Data race with memcpy, undefined behavior?

Question

I write to an area of memory (with memcpy) in one thread, and copy it to a new location with memcpy in another. Sometimes these operations can overlap, resulting in a data race. Programs with data races invoke undefined behavior and are invalid.

In this case I check after the copy that the data copied was valid (that no race actually occurred.) If a race did occur, I discard the copied data. However, AFAIK, that doesn't let me off the hook regarding the UB. I think it's still UB whether or not I use the result of the data race.

Now I could write my own memcpy routine in assembly (or just copy and paste the one from libc), which would side step the whole UB issue. Assembly is not C++ and whatever happens in assembly won't give the compiler license to invoke the nasal demons^[1]. Incidentally is that true for inline asm as well as externally compiled and linked asm? Although memcpy is already assembly in any modern libc, it can also be treated specially by the compiler, which often does optimizations like a small inline memcpy for known sizes and alignments - which may invoke the nasal demons again.

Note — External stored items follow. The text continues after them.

Relaxed structures: amorphous Al65Ti19La16 oxide

A learned potential made each cell by melting and quenching, and DFT then relaxed it at 0 K.

A cell of the glass, with its volume free (Al24La6O59Ti7), relaxed in r2SCAN+rVV10:
96
Lattice="10.6441 0 0 0 10.6441 0 0 0 10.6441" pbc="T T T"
O 4.065 8.89 0.108
Al 5.363 10.135 0.091
O 3.483 2.451 0.65
O 9.529 3.147 0.605
Ti 1.516 5.644 0.617
O 7.91 5.915 0.815
Al 2.382 8.601 0.777
O 9.37 8.769 1.001
Al 6.298 4.873 1.127
O 5.336 6.465 1.136
O 10.36 5.763 1.191
O 8.004 1.275 1.571
Ti 9.088 7.078 1.57
Al 9.017 4.467 1.694
O 0.372 1.152 1.786
O 5.565 10.442 1.821
O 2.162 4.555 1.881
O 1.897 7.369 2.029
Al 3.481 3.427 2.073
O 2.778 9.812 2.091
Al 9.525 1.993 2.151
O 7.372 4.085 2.32
O 4.939 4.359 2.414
Al 6.855 0.647 2.702
Al 4.329 9.775 2.862
O 9.782 3.602 3.094
Ti 4.819 6.423 3.084
O 8.923 6.679 3.339
La 1.573 0.495 3.533
O 3.045 2.498 3.518
O 4.939 8.267 3.512
O 7.654 9.962 3.568
O 6.026 1.908 3.663
Al 6.239 3.901 3.771
Al 2.033 7.277 3.778
O 9.527 1.37 3.939
O 6.198 5.945 4.023
O 3.323 6.07 4.037
O 4.04 0.112 4.321
O 10.58 9.423 4.32
Al 9.13 10.374 4.427
Al 4.439 1.918 4.6
O 0.845 6.298 4.582
Al 9.151 2.982 4.714
Al 9.797 6.029 4.768
O 7.619 3.91 4.927
O 2.405 8.652 4.894
La 7.132 8.047 5.02
O 4.915 3.652 5.057
La 2.082 4.236 5.055
O 9.992 4.397 5.584
Al 0.961 9.34 5.764
Ti 4.19 9.279 5.816
O 1.302 0.407 5.989
O 9.068 7.027 6.002
O 8.526 9.973 6.032
O 5.897 10.085 6.011
O 8.5 1.999 6.202
O 3.585 2.056 6.24
O 4.656 7.563 6.326
Ti 7.291 0.546 6.68
Ti 7.446 3.613 6.777
Al 4.715 3.588 6.897
O 3.187 4.834 7.02
Al 2.561 0.889 7.114
O 6.061 4.924 7.108
O 6.235 2.317 7.206
O 1.036 3.477 7.242
O 0.686 8.419 7.177
O 3.354 9.905 7.236
Al 10.257 4.424 7.406
Al 5.636 6.586 7.491
Al 9.881 7.478 7.495
O 6.991 7.687 7.537
O 0.056 6.011 7.983
La 2.436 6.946 8.012
O 8.716 3.87 8.096
Al 2.453 3.592 8.305
O 7.462 10.623 8.373
O 2.239 1.7 8.611
O 4.196 3.327 8.617
Al 7.477 8.876 8.692
O 9.206 8.449 8.855
O 4.713 6.71 8.952
O 9.794 0.613 9.84
O 1.755 4.449 9.788
La 7.848 2.055 9.898
O 5.543 1.027 9.996
Al 4.747 2.594 10.086
O 6.449 8.785 10.136
Ti 10.143 9.564 10.163
O 2.199 7.081 10.287
Al 5.144 7.525 10.4
O 1.242 9.564 10.419
La 1.087 2.024 10.505
O 6.104 3.661 10.521

A cell of the glass, with its volume free (Al24La6O59Ti7), relaxed in r2SCAN+rVV10:
96
Lattice="10.5575 0 0 0 10.5575 0 0 0 10.5575" pbc="T T T"
O 2.319 3.504 0.242
Al 9.097 0.513 0.324
O 1.039 8.649 0.288
Al 1.004 10.398 0.332
O 4.938 2.382 0.44
O 8.905 2.355 0.363
O 4.822 7.068 0.356
O 8.966 9.214 0.379
O 7.252 0.525 0.506
O 10.228 4.386 0.699
O 2.608 0.353 0.791
La 4.548 4.718 0.82
O 2.372 5.959 1.167
Al 1.334 4.584 1.275
La 3.02 8.11 1.423
O 10.486 0.397 1.634
O 7.536 6.804 1.639
Al 8.96 3.553 1.872
O 7.201 4.131 1.937
La 7.206 9.078 1.98
La 6.38 1.997 2.481
O 4.432 0.396 2.891
O 4.23 3.515 2.872
O 1.198 3.88 2.904
O 9.248 4.924 3.039
Al 7.621 5.637 2.967
O 5.368 8.031 3.031
La 2.461 1.786 3.056
O 8.829 2.291 3.139
Al 10.536 10.139 3.206
O 1.415 9.088 3.293
O 9.096 9.202 3.534
O 3.074 7 3.633
O 6.71 0.018 4.019
Al 0.12 4.775 3.984
O 6.073 5.514 3.974
O 0.406 0.92 4.267
Al 4.935 4.145 4.337
O 0.652 6.35 4.425
Ti 4.736 7.176 4.398
Ti 4.794 0.04 4.637
O 8.167 6.695 4.554
Ti 1.691 7.758 4.561
Al 9.694 2.095 4.651
O 5.999 2.824 4.793
Al 8.953 8.219 4.985
O 3.436 1.196 5.127
O 4.125 8.945 5.231
O 10.3 3.7 5.355
O 3.961 5.133 5.399
Al 7.416 0.159 5.649
O 10.545 8.431 5.751
O 8.768 1.25 5.9
Ti 7.028 5.943 5.916
O 5.714 7.013 6.026
O 7.881 9.079 6.123
O 5.861 0.694 6.305
O 2.282 7.568 6.446
Al 5.93 2.49 6.578
O 1.282 2.125 6.65
Al 2.953 1.585 6.858
O 4.247 2.919 6.945
O 6.61 4.308 6.873
Al 0.647 3.82 6.966
Al 3.834 4.669 7.075
Al 0.633 7.372 7.067
Ti 3.549 8.861 7.24
O 2.586 10.364 7.233
La 10.473 0.136 7.321
O 0.046 5.701 7.272
O 7.981 6.805 7.325
O 2.227 4.395 7.73
O 5.371 8.656 7.696
Al 7.203 8.625 7.834
Al 9.189 5.942 8.269
O 10.491 8.316 8.349
O 6.574 2.282 8.442
O 4.552 5.617 8.389
O 7.779 10.24 8.395
Al 6.921 4.008 8.625
O 0.32 3.175 8.694
O 8.661 4.299 8.652
O 2.928 1.818 8.779
O 3.262 8.096 8.896
Al 2.02 3.272 9.107
Ti 4.919 7.271 9.106
Al 6.67 0.679 9.327
O 6.829 7.774 9.445
O 5.034 0.031 9.572
O 10.492 0.465 9.636
Al 9.664 3.485 9.855
O 9.215 6.615 9.901
O 6.599 5.059 9.98
Al 10.079 8.189 10.07
Ti 3.882 1.18 10.229
Al 7.497 6.5 10.484

A cell of the glass, with its volume free (Al24La6O59Ti7), relaxed in r2SCAN+rVV10:
96
Lattice="10.4844 0 0 0 10.4844 0 0 0 10.4844" pbc="T T T"
Al 6.293 3.896 0.125
Al 6.924 0.651 0.185
Ti 2.325 5.864 0.307
O 8.753 0.783 0.362
O 7.947 4.671 0.377
O 0.699 6.539 0.432
O 3.438 7.445 0.368
O 5.08 0.609 0.511
O 0.248 9.136 0.572
O 0.099 3.628 0.92
O 0.793 1.162 1.241
Ti 5.48 7.79 1.158
Al 1.708 2.82 1.292
O 5.189 4.066 1.346
O 6.853 9.012 1.314
O 2.442 4.6 1.668
Al 9.594 1.016 1.877
Ti 9.097 4.263 1.928
O 6.798 1.147 2.15
O 4.498 9.072 2.184
La 2.031 9.008 2.374
O 3.011 2.363 2.511
O 8.934 2.506 2.537
Al 3.982 3.893 2.511
La 8.892 7.947 2.549
O 5.807 6.795 2.64
O 9.761 5.598 2.811
Ti 5.95 10.103 2.858
O 9.589 10.312 3.136
O 7.486 4.315 3.182
Al 7.09 2.539 3.256
O 0.424 7.863 3.515
O 3.002 7.333 3.683
O 5.32 2.901 3.802
Al 3.665 1.437 3.874
O 2.401 0.145 3.98
O 3.667 4.927 3.982
O 7.242 9.428 3.997
O 5.019 0.358 4.236
La 1.252 5.775 4.171
Ti 4.649 6.825 4.166
Al 8.538 0.039 4.508
Al 7.384 5.343 4.607
O 7.872 1.668 4.696
O 8.066 6.95 4.74
Al 4.637 3.917 5.11
O 3.209 2.586 5.177
O 5.715 5.399 5.24
O 4.981 7.891 5.557
Al 1.918 10.4 5.606
O 0.15 4.261 5.7
O 8.056 4.331 5.885
O 0.575 0.996 5.99
O 8.989 9.702 6.02
Al 8.527 7.919 6.148
Al 7.9 2.603 6.17
Al 0.361 2.686 6.397
O 1.152 9.107 6.486
O 3.275 0.401 6.624
O 9.932 6.878 6.6
O 2.065 6.096 6.664
La 5.559 9.918 6.833
O 4.617 3.637 6.897
O 6.61 1.908 7.044
Ti 3.321 2.219 6.97
Al 9.339 5.153 6.983
Al 1.068 7.482 7.096
O 9.296 2.4 7.178
Al 10.318 10.222 7.274
O 7.256 8.1 7.397
O 1.78 3.065 7.462
La 5.378 6.324 7.664
Al 1.654 4.828 7.867
O 7.961 5.578 8.111
Al 5.793 2.829 8.265
O 10.452 4.739 8.34
O 4.33 8.441 8.263
O 4.478 1.616 8.449
O 9.69 8.951 8.439
O 0.302 0.772 8.722
O 1.483 7.773 8.802
Al 7.986 8.759 8.928
O 5.731 4.409 9.042
O 2.729 5.169 9.199
O 6.94 10.1 9.178
Al 3.035 8.426 9.384
La 9.396 2.698 9.468
Al 7.747 6.07 9.75
O 6.829 2.349 9.862
Al 10.471 7.86 9.866
Ti 3.718 1.055 10.029
O 2.543 10.04 10.021
O 6.184 6.868 10.081
O 8.708 7.492 10.13
Al 0.798 0.114 10.256
O 2.602 2.39 10.322

A cell of the glass, with its volume free (Al24La6O59Ti7), relaxed in r2SCAN+rVV10:
96
Lattice="10.4964 0 0 0 10.4964 0 0 0 10.4964" pbc="T T T"
O 9.604 0.491 0.063
La 4.273 4.179 0.2
O 10.131 6.107 0.221
Ti 2.53 0.87 0.35
O 0.045 3.46 0.434
O 6.697 0.819 0.656
Ti 3.377 8.275 0.947
O 7.369 6.678 1.089
Al 5.107 0.254 1.207
O 3.996 6.399 1.384
O 3.98 1.57 1.489
Al 8.916 5.949 1.466
O 5.054 8.908 1.476
O 2.347 9.745 1.469
Al 10.264 0.549 1.651
O 1.242 1.512 1.739
Al 0.951 3.256 1.917
O 8.436 4.307 1.874
Al 7.484 0.45 2.176
O 2.522 4.084 2.152
O 7.767 9.23 2.193
O 5.49 3.73 2.309
O 2.421 7.74 2.614
O 8.936 1.325 2.652
O 0.066 9.605 2.664
O 9.505 6.912 2.842
La 5.919 7.1 2.897
Ti 7.131 3.919 3.001
Ti 2.83 5.905 2.956
Al 9.143 8.622 2.989
O 5.994 0.592 3.13
Al 1.736 9.254 3.313
O 0.167 3.258 3.501
La 3.743 2.339 3.658
O 1.158 5.762 3.756
O 6.9 5.297 4.204
O 4.071 6.025 4.205
O 2.633 10.451 4.223
Al 9.357 2.238 4.257
Al 10.415 6.935 4.439
O 7.697 2.909 4.486
O 5.46 8.614 4.566
O 9.036 8.43 4.735
Al 5.91 10.274 4.694
Al 0.822 4.338 4.827
O 1.09 8.22 4.958
O 2.488 3.889 5.217
O 9.746 0.856 5.293
O 4.683 0.728 5.544
O 5.122 3.233 5.524
Al 6.648 4.191 5.63
O 10.14 5.691 5.647
Al 9.021 9.832 5.804
O 10.149 3.245 5.871
O 7.245 10.179 5.926
Al 2.985 0.123 5.966
Al 3.749 4.479 6.375
La 4.74 7.501 6.44
O 1.741 1.211 6.523
O 5.565 5.3 6.676
Al 1.052 8.477 6.733
Al 0.095 1.748 6.771
Al 9.469 4.597 6.817
Al 4.883 2.03 6.932
O 7.784 4.273 6.988
O 2.742 9.091 6.952
O 3.075 6.013 7.089
O 10.08 9.384 7.176
Al 6.563 10.428 7.576
O 3.812 0.794 7.742
O 3.742 3.236 7.666
O 6.368 1.657 7.758
O 9.486 1.247 8.031
O 0.904 7.272 8.047
O 5.317 9.22 7.986
O 0.956 2.869 8.081
Al 2.458 1.913 8.196
O 10.069 4.908 8.418
Ti 6.598 5.36 8.377
Al 2.462 6.622 8.619
O 8.004 6.617 8.577
Al 3.543 9.734 8.649
O 7.754 10.056 8.757
Al 9.563 10.134 8.916
O 5.377 6.478 9.027
Ti 9.818 6.852 9.136
O 1.914 0.226 9.207
Ti 0.89 4.038 9.469
O 3.11 8.052 9.522
La 7.978 2.151 9.551
O 6.436 4.013 9.568
O 2.268 5.271 9.696
O 9.519 8.509 9.714
O 2.561 2.6 9.989
La 6.863 8.292 10.012
O 4.159 10.357 10.226

A cell of the glass, with its volume free (Al26La6O62Ti7), relaxed in r2SCAN+rVV10:
101
Lattice="10.4554 0 0 0 10.4554 0 0 0 10.4554" pbc="T T T"
O 0.402 3.324 0.094
Al 4.676 6.636 0.09
O 4.931 2.197 0.27
Ti 2.034 4.287 0.462
Al 1.601 7.629 0.564
O 3.399 7.805 0.605
O 5.442 9.866 0.694
Al 9.912 4.923 0.828
O 8.606 6.283 0.83
O 10.444 8.464 0.998
Ti 1.299 1.531 1.076
O 2.359 0.123 1.374
O 7.734 8.801 1.558
Al 4.355 2.678 1.802
O 2.607 2.977 1.843
O 8.875 3.688 1.76
O 5.12 6.518 1.803
O 8.128 1.121 1.894
Al 9.08 7.733 1.915
O 0.906 4.837 2.051
La 6.959 5.19 2.434
Al 5.093 10.179 2.402
O 1.913 7.318 2.473
Al 3.781 7.443 2.516
O 0.406 1.455 2.709
O 5.024 3.91 2.83
Al 7.948 10.056 2.893
O 4.803 1.409 2.993
O 9.618 6.461 3.085
O 3.859 9.127 3.143
Ti 8.757 2.358 3.249
Al 0.916 6.118 3.368
La 1.318 9.592 3.415
O 9.338 8.971 3.486
O 6.328 9.83 3.609
O 7.231 3.144 3.843
O 7.228 7.108 3.955
Al 5.512 2.714 4.148
La 1.681 2.838 4.147
O 4.187 6.709 4.187
O 8.422 0.774 4.27
O 2.002 5.169 4.493
O 9.899 3.009 4.782
Ti 8.989 7.293 4.826
O 2.782 0.649 4.859
Al 5.796 6.921 4.904
O 0.572 7.14 4.994
O 3.989 3.361 5.073
Al 3.834 5.186 5.08
La 4.842 9.895 5.446
O 5.775 5.237 5.517
Al 9.05 10.284 5.549
O 0.323 0.071 5.574
O 8.617 5.822 5.733
O 5.754 1.844 5.823
Al 1.38 5.968 6.139
O 8.535 8.673 6.105
O 5.572 7.874 6.333
Ti 1.879 0.352 6.484
Al 9.627 3.468 6.468
Al 7.239 5.103 6.506
O 7.859 3.481 6.674
O 3.093 5.519 6.659
O 2.132 2.476 6.777
Ti 4.021 2.487 6.808
O 0.279 4.738 6.847
O 2.368 9.069 6.788
O 8.16 0.528 6.964
Al 7.111 1.926 7.009
O 4.009 0.783 7.407
O 1.096 6.798 7.749
Al 8.212 9.467 7.945
O 9.942 2.481 7.97
O 7.063 6.043 7.976
Al 1.149 8.493 7.954
O 4.543 3.716 8.129
Al 5.892 7.421 8.061
O 1.423 0.57 8.248
O 9.926 8.974 8.268
Al 3.466 5.211 8.389
O 6.513 9.057 8.437
Ti 1.213 2.399 8.565
Al 0.388 5.414 8.605
O 6.654 2.104 8.669
O 4.377 6.727 8.709
O 1.883 4.352 8.809
O 9.273 4.993 9.35
Al 5.604 3.235 9.532
O 1.552 8.843 9.637
Al 7.662 5.804 9.714
La 3.561 10.369 9.739
O 8.339 9.945 9.779
O 2.439 2.096 9.964
Al 10.165 9.537 9.997
O 6.431 7.235 10.068
La 8.529 2.117 10.25
O 6.661 4.428 10.288
O 0.042 0.764 10.426
O 3.693 5.011 10.374
O 0.953 6.021 10.393
Al 6.88 9.022 10.448

A cell of the glass, with its volume free (Al24La6O61Ti8), relaxed in r2SCAN+rVV10:
99
Lattice="10.4923 0 0 0 10.4923 0 0 0 10.4923" pbc="T T T"
O 0.146 0.548 0.101
O 9.673 8.358 0.148
O 7.58 4.776 0.197
Al 8.953 9.989 0.415
O 9.985 5.952 0.462
O 6.592 6.995 0.548
O 9.98 3.277 0.567
Al 5.794 5.183 0.606
O 5.011 0.512 0.727
O 4.89 3.272 0.706
O 1.894 7.367 0.818
O 7.253 9.565 1.017
O 4.185 5.656 1.293
Al 0.211 7.484 1.432
O 2.516 10.185 1.422
Al 10.161 1.8 1.515
La 2.539 3.708 1.464
O 4.547 8.48 1.48
Al 3.415 7.144 1.707
O 9.015 0.482 1.89
O 7.06 2.194 2.049
Ti 6.598 8.063 2.178
Ti 4.246 10.252 2.218
O 1.311 1.713 2.276
Al 5.549 3.026 2.346
Ti 7.228 0.494 2.436
O 6.233 4.753 2.39
O 8.337 7.525 2.477
La 8.608 4.82 2.593
O 0.277 8.831 2.671
Al 1.377 10.229 2.832
O 0.254 6.425 2.974
O 4.636 1.504 3.056
O 9.658 2.699 3.093
O 5.976 9.717 3.157
O 4.198 3.827 3.394
Al 4.905 5.514 3.446
O 3.137 6.507 3.404
O 5.67 7.167 3.441
O 1.457 4.09 3.636
Al 9.537 7.575 3.828
O 2.905 9.857 3.839
Al 0.836 2.425 4.043
Al 1.571 5.799 4.034
O 0.475 0.541 4.189
O 7.877 0.776 4.302
Al 3.972 2.423 4.435
Al 8.665 2.367 4.507
O 7.432 3.543 4.537
O 8.8 6.165 4.675
O 2.406 1.927 4.975
O 9.248 8.779 5.106
O 5.393 5.403 5.175
La 4.47 8.056 5.345
Al 2.55 0.188 5.436
Al 10.396 10.034 5.44
O 10.098 2.647 5.52
O 5.097 2.529 5.748
Al 6.176 3.924 5.699
O 1.555 6.361 5.662
Ti 7.683 10.218 5.828
O 6.68 8.795 5.905
O 4.133 0.014 6.154
O 1.363 9.712 6.322
La 7.636 6.54 6.56
O 9.311 0.19 6.709
O 6.892 0.998 6.982
Al 5.024 1.248 7.072
Al 10.37 2.874 7.213
O 6.964 4.325 7.179
Al 1.509 5.843 7.297
O 5.244 7.163 7.301
O 0.481 4.458 7.707
O 1.35 2.034 7.77
O 3.061 5.052 7.77
O 4.165 2.576 8.145
O 9.068 2.735 8.368
Al 4.445 6.01 8.351
O 1.118 7.147 8.432
La 10.393 9.326 8.372
Al 7.862 1.447 8.47
Ti 2.462 3.217 8.511
O 5.092 0.375 8.68
O 8.748 5.43 8.734
O 7.873 7.816 8.744
Al 7.181 4.192 8.942
O 8.351 0.013 9.315
O 6.655 2.462 9.318
O 5.598 5.106 9.289
O 2.032 9.527 9.345
O 3.873 7.284 9.451
La 5.74 8.851 9.511
Al 2.253 7.801 9.612
Ti 10.219 4.476 9.751
Ti 4.892 1.842 9.862
O 1.609 4.311 9.908
O 2.798 1.931 10.131
Ti 8.328 6.697 10.109
Al 1.904 0.409 10.427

Am I overthinking things here? It's hard to imagine a compiler so god-like that it can detect a data race at compile time - and at the same time so stupid that the optimizer uses it to generate bad code instead of reporting it. But compilers lately have a way of pushing both of those limits - so I feel the need to seek advice here on Stack Overflow.

[Edit] Since there is a lot of curiosity about how I'm synchronizing things here let me explain. The pointer to the memory being copied is shared between threads. It's accessed with atomic load(mo_acquire). Then the memory is copied to a new location. Then there's a LoadLoad barrier, followed by a second load(mo_relaxed) of the pointer. If the pointers don't match, the result of the copy is discarded because another thread may have raced with this thread during the copy. The thread that writes to the memory first updates the pointer to null with atomic store(mo_relaxed) followed by a StoreStore barrier and the racing memcpy. So while the two calls to memcpy in different threads could be a data race - in reality that's always detected and the result always discarded in that case. I call this scheme copy-on-read and I use it to allow resurrecting objects in a cache after they've been evicted but before the memory has been re-used without any mutexes or "strong" synchronization involved.

[1]: I long for a more civilized time when compilers report UB instead of abusing it for optimizations that may be contrary to the behavior the programmer expects.

Answer 1

Synchronization locks use a very similar method to what you are doing, although only on very small amounts of memory. A synchronization lock will be faster if the rate of data-race occurence is high, but your approach may actually be faster if the race rate is low.

Although the result of the memcpy is undefined, this is not undefined behavior, as long as you can detect whether a race occurred, and know whether to ignore the garbage results.

This doesn't sound as though you run the risk of a protection violation or similar crash bug; I have not worked with memcpy enough to know if there are any scenarios where it could crash during overlapping operations, but I don't believe it should.

So, as long as the behavior can be detected, this is not necessarily a bad thing, if it meets your needs in a way that is significantly better than standard approaches. I wouldn't recommend using this "just because", but if you need speed that you can't get with traditional locks, and you document the well-defined-but-non-standard behavior very thoroughly in whatever way you normally provide documentation for maintenance, it is acceptable.

As for the compiler optimization comments, I have never seen a compiler rely on undefined behavior to optimize code, and since C++ compilers are required to guarantee specific behavior according to the C++ spec, I would immediately discontinue using any compiler that relies on undefined behavior for that purpose. Library code specifically documents that simultaneous read/write operations across threads are not supported and shouldn't be done, so using library code across threads in this way doesn't qualify as undefined behavior, but rather intentional misuse of the library code at your own risk, and all express or implied warranties are void.